**Work instructions**
The lines from the start of the data up to and including the one with "At the r²SCAN level, the (210)" should be returned exactly, and nothing else.

BEGIN

According to r2SCAN+rVV10, the (116) surface plane of Tl₃Zr [#139] has a surface energy of 0.81 J/m2.

At the r²SCAN level, the (101) surface plane of BiLaS [#129] shows a surface energy of 0.45 J/m2.

According to r²SCAN, the (010) surface plane of CaB₂C₁₄ [#44] (remark: may be polar) has a surface energy of 0.58 J/m2.

According to GGA-PBEsol, the (001) surface plane of BiTa₈Hf₄Sb₂As [#25] has a surface energy of 1.09 J/m2.

At the r²SCAN level, the (210) surface plane of SnSc₃B [#221] shows a surface energy of 1.78 J/m2.

According to r2SCAN+rVV10, the (01-12) surface plane of Sb₃Te₂ [#166] has a surface energy of 0.29 J/m2.

According to r²SCAN, the (112) surface plane of CeMg2Si2-type Pd₂BaAs₂ has a surface energy of 0.75 J/m2.

At the r2SCAN+rVV10 level, the (201) surface plane of RuTeSe [#198] shows a surface energy of 1.49 J/m2.

According to r2SCAN+rVV10, the (100) surface of KBa3AgHgBi2 [Pmm2] has a surface energy of 0.53 J/m2.

At the r2SCAN+rVV10 level, the (0001) surface plane of platinum disulphide [#166] shows a surface energy of 0.17 J/m2.

According to r²SCAN, the (001) surface plane of Al₃Sr [#63] has a surface energy of 0.93 J/m2.

According to r²SCAN, the (01-15) surface of Ti2B2C [R-3m] has a surface energy of 2.58 J/m2.

According to r²SCAN, the (30-1) surface of Sn23O44 [P2/m] has a surface energy of 1.15 J/m2.

At the r²SCAN level, the (011) surface of NbW3 [Immm] shows a surface energy of 3.66 J/m2.

At the r2SCAN+rVV10 level, the (0001) surface of KAgTe [P63/mmc] shows a surface energy of 0.45 J/m2.

At the r²SCAN level, the (100) surface plane of TiRa₂O₄ [#14] shows a surface energy of 0.67 J/m2.

At the r²SCAN level, the (213) surface plane of Ni₂PrB₂C [#139] (no spin) shows a surface energy of 1.76 J/m2.

At the r²SCAN level, the (010) surface of HfTiO4 [Pca21] shows a surface energy of 1.39 J/m2.

According to r2SCAN+U, the (10-11) surface of Bi2MnHfO6 [R3] (remark: may be polar) has a surface energy of 0.89 J/m2.

According to r²SCAN, the (100) surface plane of BiMn₂Sr₂SbH₂ [#99] has a surface energy of 0.82 J/m2.

According to r2SCAN+rVV10, the (0001) surface plane of LaCa₂Na₅N₂ [#164] has a surface energy of 0.27 J/m2.

At the r²SCAN level, the (100) surface plane of Zn₂TeS [#33] shows a surface energy of 0.35 J/m2.

At the r2SCAN+D4 level, the (031) surface plane of Sb₄TeS₅ [#31] shows a surface energy of 0.20 J/m2.

At the r²SCAN level, the (10-14) surface of HfZrN2 [R-3m] shows a surface energy of 1.62 J/m2.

Computed values

Crystal & Case & Method & Remark & Free energy difference at 25 °C between the two points that fix the ωB97M-V barrier (upper minus lower) [kJ/mol] \\
\hline
wet-etch reaction in which aqueous HF₂⁻ breaks the Ge-Ge bond of germanium modeled as a Ge(GeH₃)₂F-GeH₃ cluster & explicit solvation by 3 further H2O, 1 mol dm⁻³ etchant, by an associative mechanism & B3LYP-D4/C-PCM & this method missed its lab check; ωB97M-V's barriers for Ge and SiGe are far above those from measured etch rates & 145.2 \\
the aqueous cleavage of the Si-Si bond of Si(SiH3)F2-SiH3 (a cluster model of silicon) by HO2⁻ (keeping its O-O bond) & 3 further explicit waters, etchant at 1 mol/L, associative path & B3LYP-D4/C-PCM & this method missed its lab check; rough, as its top isn't a saddle & 60.9 \\
the aqueous cleavage of the Ga-As bond of Ga(OH)2(H2O)-AsH2 (a cluster model of GaAs) by OH⁻ & 4 further explicit waters, etchant at 1 mol/L, hydrolysis & B3LYP-D4/C-PCM & this method missed its lab check; rough, as its top isn't a saddle; the metal has fewer neighbors than in many solids, so may react far more easily than its film; the metal may hold too few waters; ωB97M-V's barriers on metals are below measured ones & 95.1 \\
the aqueous cleavage of the B-O bond of [BF(OH)2-OH]⁻ by HF & 3 further explicit waters, etchant at 1 mol/L, dissociative path & B3LYP-D4/C-PCM & this method missed its lab check & 35.7 \\
Si-Si bond cleavage in SiH₂F-SiH₃ (a cluster model of silicon) by HF₂⁻ in aqueous solution & explicit solvation by 3 further H2O, 1 mol dm⁻³ etchant, by an associative mechanism & B3LYP-D4/C-PCM & this method missed its lab check & 93.8 \\
the aqueous cleavage of the Si-H bond of Si(GeH3)(SiH3)(OH)-H (a cluster model of SiGe) by water & 3 further explicit waters, in pure water, direct path with no adduct & B3LYP-D4/C-PCM & this method missed its lab check & 115.8 \\
the aqueous oxidation of the Ge-Sn bond of GeF3-SnH3 (a cluster model of GeSn) by peracetic acid & 3 further explicit waters, etchant at 1 mol/L, multistep oxidation & B3LYP-D4/C-PCM & this method missed its lab check & 55.8 \\
attack of H₃PO₄(aq) that breaks the Si–N bond of Si(NH₂)₂F-NHSiH₃ (a cluster representing silicon nitride) & explicit solvation by 6 further H2O, 1 mol dm⁻³ etchant, by an associative mechanism & B3LYP-D4/C-PCM & this method missed its lab check; probably overstates the barrier, as another protonated group would leave first; ωB97M-V's Si-N barriers are far below those from measured etch rates & 34.5 \\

Calculated properties

- Y$_4$ScSb$_5$ (yttrium scandium antimonide), (100) surface slab, about 14 Å thick ({310} on the underlying cubic axes): rev-vdW-DF2 density of states within about 0.2 eV of the Fermi energy 0.174 states/eV per atom
- Ba-Pd-Ni-Ga compound BaPdNiGa in R3m, (11$\bar{2}$0) facet, 6.4 Å film: vdW-DF-cx density of states within about 0.2 eV of the Fermi energy 0.546 states/eV per atom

First-principles data

gas-phase adduct of RhCl(CO) with CH3CH2I preceding oxidative addition to form Rh(C2H5)ClI(CO), triplet state | PW6B95-D3(BJ)//ωB97X-D3(BJ) (remark: not checked against measurements) | ΔH(298 K) relative to separated reactants: -70.3 kJ/mol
Computed values

According to HSE, a fluorine–vacancy defect pair (F_{O}–V_{Zn}) in ZnO (charge +1, spin 1, about Cs symmetry, nucleus: O with 3 Zn at 1.90 Å, 3.43 Å from the atom with the most spin) has a net p spin on the atom (in its PAW sphere) of 0.055 electrons.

| Formula | System | Method | Remark | Segregation energy from its most stable site in bulk Mo (negative if bound) (most stable site) [eV] |
|---|---|---|---|---|
| fluorine at a Σ19 [1-10](116) symmetrical tilt grain boundary in body-centered cubic molybdenum | solute coverage 1.63 atoms/nm² | RPBE | the same calculation in r2SCAN missed its lab check | -2.90 |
formula; system; theory; remark; harmonic ν(O-H) [1/cm]; oxygen–hydrogen bond length [Å]; Bader charge of H [e]
H_i in amorphous InGaZnO₄ generated with a cooling rate of 270 K/ps; q = -1, O–H group with O–In = 2.09, 2.15 Å and H···O = 1.6 Å to the next O; DFT (r2SCAN); "a learned potential made the glass; this method's wavenumbers just missed their lab check"; 2842; 1.008; 0.62
H interstitial in an amorphous Ga-Zn mixed oxide (Ga:Zn = 1:2 by moles of metal); charge +1 (hydroxyl), O–Ga bond length 1.88 Å, O–Zn 1.98 and 2.24 Å, H to next O 1.7 Å; DFT (r2SCAN); "a learned potential made the glass; this method's wavenumbers just missed their lab check"; 2987; 1.003; 0.63
interstitial H in amorphous Ga2O3; charge +1, as a hydroxyl whose O is bonded to Ga at 1.90 Å, Ga at 2.10 Å, with the next O 2.39 Å from H; DFT (r2SCAN); "a learned potential made the glass; this method's wavenumbers just missed their lab check"; 3622; 0.973; 0.60
H interstitial in an amorphous Ga-Zn mixed oxide (Ga:Zn = 1:1 by moles of metal); -1 charge state, OH with O bonded to Zn×3 (1.99/2.01/2.18 Å), d(H···O) = 1.64 Å to the next O; DFT (r2SCAN); "a learned potential made the glass; this method's wavenumbers just missed their lab check"; 3158; 0.992; 0.61
H interstitial in amorphous In-Ga-Zn-O (In:Ga:Zn = 1:3:6); -1 charge state, Zn–OH–Ga hydroxyl, d(Zn–O) = 2.01 Å, d(Ga–O) = 2.06 Å, d(H···O) = 2.14 Å to the next O; DFT (r2SCAN); "a learned potential made the glass; this method's wavenumbers just missed their lab check"; 3696; 0.967; 0.56
interstitial H in amorphous In-Ga oxide (In:Ga = 1:2); charge -1, as a hydroxyl whose O is bonded to Ga at 1.81 Å, Ga at 2.06 Å, with the next O 1.86 Å from H; DFT (r2SCAN); "a learned potential made the glass; this method's wavenumbers just missed their lab check"; 3401; 0.981; 0.63
H interstitial in amorphous In-Ga-Zn-O (In:Ga:Zn = 2:1:3); +1 charge state, Ga–OH–Zn hydroxyl, d(Ga–O) = 2.02 Å, d(Zn–O) = 2.08 Å, d(H···O) = 1.84 Å to the next O; DFT (r2SCAN); "a learned potential made the glass; this method's wavenumbers just missed their lab check"; 3288; 0.987; 0.59
H interstitial in amorphous In-Ga-Zn-O (In:Ga:Zn = 2:3:1); q = +1, O–H group with O–Ga = 1.88, 1.95 Å and H···O = 1.53 Å to the next O; DFT (r2SCAN); "a learned potential made the glass; this method's wavenumbers just missed their lab check"; 2813; 1.011; 0.63
interstitial H in amorphous Ga-Zn oxide (Ga:Zn = 5:1); charge -1, as a hydroxyl whose O is bonded to Ga at 1.88 Å, Zn at 2.20 Å, with the next O 2.08 Å from H; DFT (r2SCAN); "a learned potential made the glass; this method's wavenumbers just missed their lab check"; 3751; 0.964; 0.59
H interstitial in an amorphous In-W mixed oxide (In:W = 14:1 by moles of metal); +1 charge state, OH with O bonded to In×3 (2.14/2.33/2.33 Å), d(H···O) = 1.7 Å to the next O; DFT (r2SCAN); "a learned potential made the glass; this method's wavenumbers just missed their lab check"; 3108; 0.994; 0.61
interstitial H in amorphous In-Ga-Zn oxide (In:Ga:Zn = 5:1:6); charge +1, as a hydroxyl whose O is bonded to In at 2.19 Å, In at 2.19 Å, In at 2.25 Å, with the next O 2.35 Å from H; DFT (r2SCAN); "a learned potential made the glass; this method's wavenumbers just missed their lab check"; 3704; 0.969; 0.59
H interstitial in an amorphous In-W mixed oxide (In:W = 5:1 by moles of metal); charge +1, hydroxyl O bonded to In at 2.16 and 2.17 Å and W at 2.25 Å, next O at 1.72 Å from H; DFT (r2SCAN); "a learned potential made the glass; this method's wavenumbers just missed their lab check"; 3216; 0.989; 0.63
Computed values

* Cr3Si-type trimolybdenum silicide, gold dopant on a silicon site, 1 in 8: r²SCAN substitution energy 1.90 eV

DFT results

Calculations on Fe2Ni [#139] (-1.6% equibiaxial strain in (001)) with PBE yield a V/N of 11 Å3/atom.
Calculations on wurtzite InP [P63mc] (at 1 GPa) with Vashishta (force field) yield a wavenumber of the lowest-lying optical phonon at the Brillouin zone centre (negative if imaginary) of 68.25 1/cm.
First-principles data

| Formula | Symmetry | System | Theory | Electron affinity χ [eV] |
|---|---|---|---|---|
| TiRuO₄ (titanium ruthenium oxide) | No. 109 | (110) facet, film 4.6 angstroms in thickness | DFT-PBEsol | 6.15 |
| In3GaN4 | Cm | (010) surface, 5.2 Å film | PBEsol+D3(BJ) | 4.74 |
Calculated properties

When Ag₃AsSe₄ (P4̄3m) (ε_biax = -0.8% in the (111) plane) is calculated with r2SCAN meta-GGA, the E_strain is 0.688 meV per atom and the average in-plane stress (tensile positive) is -0.523 GPa.

When BaZnO₂ (barium zincate) (P3₁21) (-3.6% strain along the [0001] axis, no transverse cell relaxation) is calculated with r²SCAN+SOC, the E_strain is 9.612 meV per atom and the σ_uniaxial (tensile > 0) is -5.228 GPa.

When zinc-blende beryllium sulfide (ε_biax = +1% in the (110) plane) is calculated with r2SCAN meta-GGA, the E_strain is 2.013 meV per atom and the average in-plane stress (tensile positive) is 2.203 GPa.

We ran r²SCAN+D3(BJ) on Mo₃SSe₄Te (Cm) ((100) in-plane biaxial strain of -3.6%, no out-of-plane cell relaxation) (remark: doubtful: two programs disagree under rVV10) and found that its E_strain is 30.93 meV per atom.

We ran PET-OMat-S (machine-learned potential) on Au₂In₂BiSb (P4̄m2) (ε_biax = +2% in the (001) plane) and found that its E_strain is 4.004 meV per atom and its average in-plane stress (tensile positive) is 1.187 GPa.

We ran AM05+U on O3-NaCoO2 (R-3m) (+2% biaxial strain in the (0001) plane, other dimensions held) and found that its E_strain is 8.778 meV per atom and its average in-plane stress (tensile positive) is 7.674 GPa.

We ran GFN1-xTB (tight binding) on In₂Ga₂N₃As (Pmm2) ((010) in-plane biaxial strain of +3.6%, no out-of-plane cell relaxation) and found that its E_strain is 22.34 meV per atom and its average in-plane stress (tensile positive) is 5.390 GPa.

We ran MACE-MPA-0 (machine-learned potential) on Ba₃SrNb₂O₉ (P3̄m1) (uniaxial strain ε = +3% along [112̄0]) and found that its E_strain is 5.763 meV per atom and its σ_uniaxial (tensile > 0) is 3.707 GPa.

Q: What does r²SCAN+rVV10 give for Ba2SnSbO6 (P4/mmm)?
A: The least plasma energy over polarisations is 1.82 eV, the ratio of the second-greatest to the greatest of the three principal plasma energies is 0.76, the share of sunlight that a flat surface absorbs is 75 %, the transmittance of daylight through a film 10 nm thick is 82 %, the plasmonic quality −ε1/ε2 at 633 nm is 0.00 and the reflectance at 633 nm is 19 %.

Q: What does r²SCAN+U give for monoclinic Nd3Ni2Sb3O14 (C2)?
A: The volume is 13 Å³ per atom.

Q: What does derived from displacements and Berry phases for the dielectric response (r²SCAN+U) give for monoclinic NaGdTiMoO6 (P21)?
A: The mean frequency of the polar vibrations is 177 cm⁻¹.

Q: What does r2SCAN give for tetragonal ZnAlON (110) (P41212)?
A: The surface energy is 1.1 J/m².

Q: What does r2SCAN give for the (01-11) surface of Sr3HfV2O9 (P-3m1)?
A: The surface energy is 1.2 J/m².

Q: What does r2SCAN give for cubic Dy3PbC (Pm-3m)?
A: The formation energy is -0.7 eV per atom.

Task: estimate the HSE06 result for tetragonal ordered GaSb0.5P0.5 (I-42d).
Answer: theoretical band gap 1.6 eV

Q: What does r²SCAN+rVV10 give for orthorhombic RhAsSe (Pca21)?
A: The bulk modulus is 148 GPa.

Q: What does HSE06 give for monoclinic aluminum(III) oxide (Cm)?
A: The theoretical least direct gap is 5.58 eV.
Experimentally, Al2O3 (R-3c) has a band gap of 9.6 eV (XPS valence edge plus core-level electron energy loss onset).

Task: estimate the r2SCAN result for orthorhombic La3AlO6 (Cmc21).
Answer: volume 16 Å³ per atom

Task: estimate the r2SCAN result for tetragonal ordered CuIn1.5Al0.5 (P-4m2).
Answer: formation energy -0.1 eV per atom

Q: What does HSE06, on the structure from r²SCAN give for orthorhombic lithium superoxide (Cccm)?
A: The electronic permittivity is 2.24.

Task: estimate the r2SCAN result for rhombohedral ScMg2Ti4C2 (R-3m).
Answer: density 3.50 g/cm³, energy above competing phases 38 meV/atom, cohesive energy 5.07 eV/atom and states at Fermi level 0.44 per eV per atom

Task: estimate the r2SCAN result for NaBa2La2AsS4 (C2/m).
Answer: density 4.34 g/cm³, energy above competing phases 63 meV/atom and cohesive energy 4.90 eV/atom

Task: estimate the r²SCAN+rVV10 result for orthorhombic TiWO4 (Cmmm).
Answer: formation energy -2.7 eV per atom

Q: What does r²SCAN+U with independent particles and HSE06's gap, where absorption reaches 1 per μm give for orthorhombic MgBeTi2V2O8 (C2221) (gap: HSE06, wavelength: 589, thickness: 30)?
A: The photon energy at which absorption reaches 1 per μm is 2.24 eV.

END

**Task output**
According to r2SCAN+rVV10, the (116) surface plane of Tl₃Zr [#139] has a surface energy of 0.81 J/m2.

At the r²SCAN level, the (101) surface plane of BiLaS [#129] shows a surface energy of 0.45 J/m2.

According to r²SCAN, the (010) surface plane of CaB₂C₁₄ [#44] (remark: may be polar) has a surface energy of 0.58 J/m2.

According to GGA-PBEsol, the (001) surface plane of BiTa₈Hf₄Sb₂As [#25] has a surface energy of 1.09 J/m2.

At the r²SCAN level, the (210) surface plane of SnSc₃B [#221] shows a surface energy of 1.78 J/m2.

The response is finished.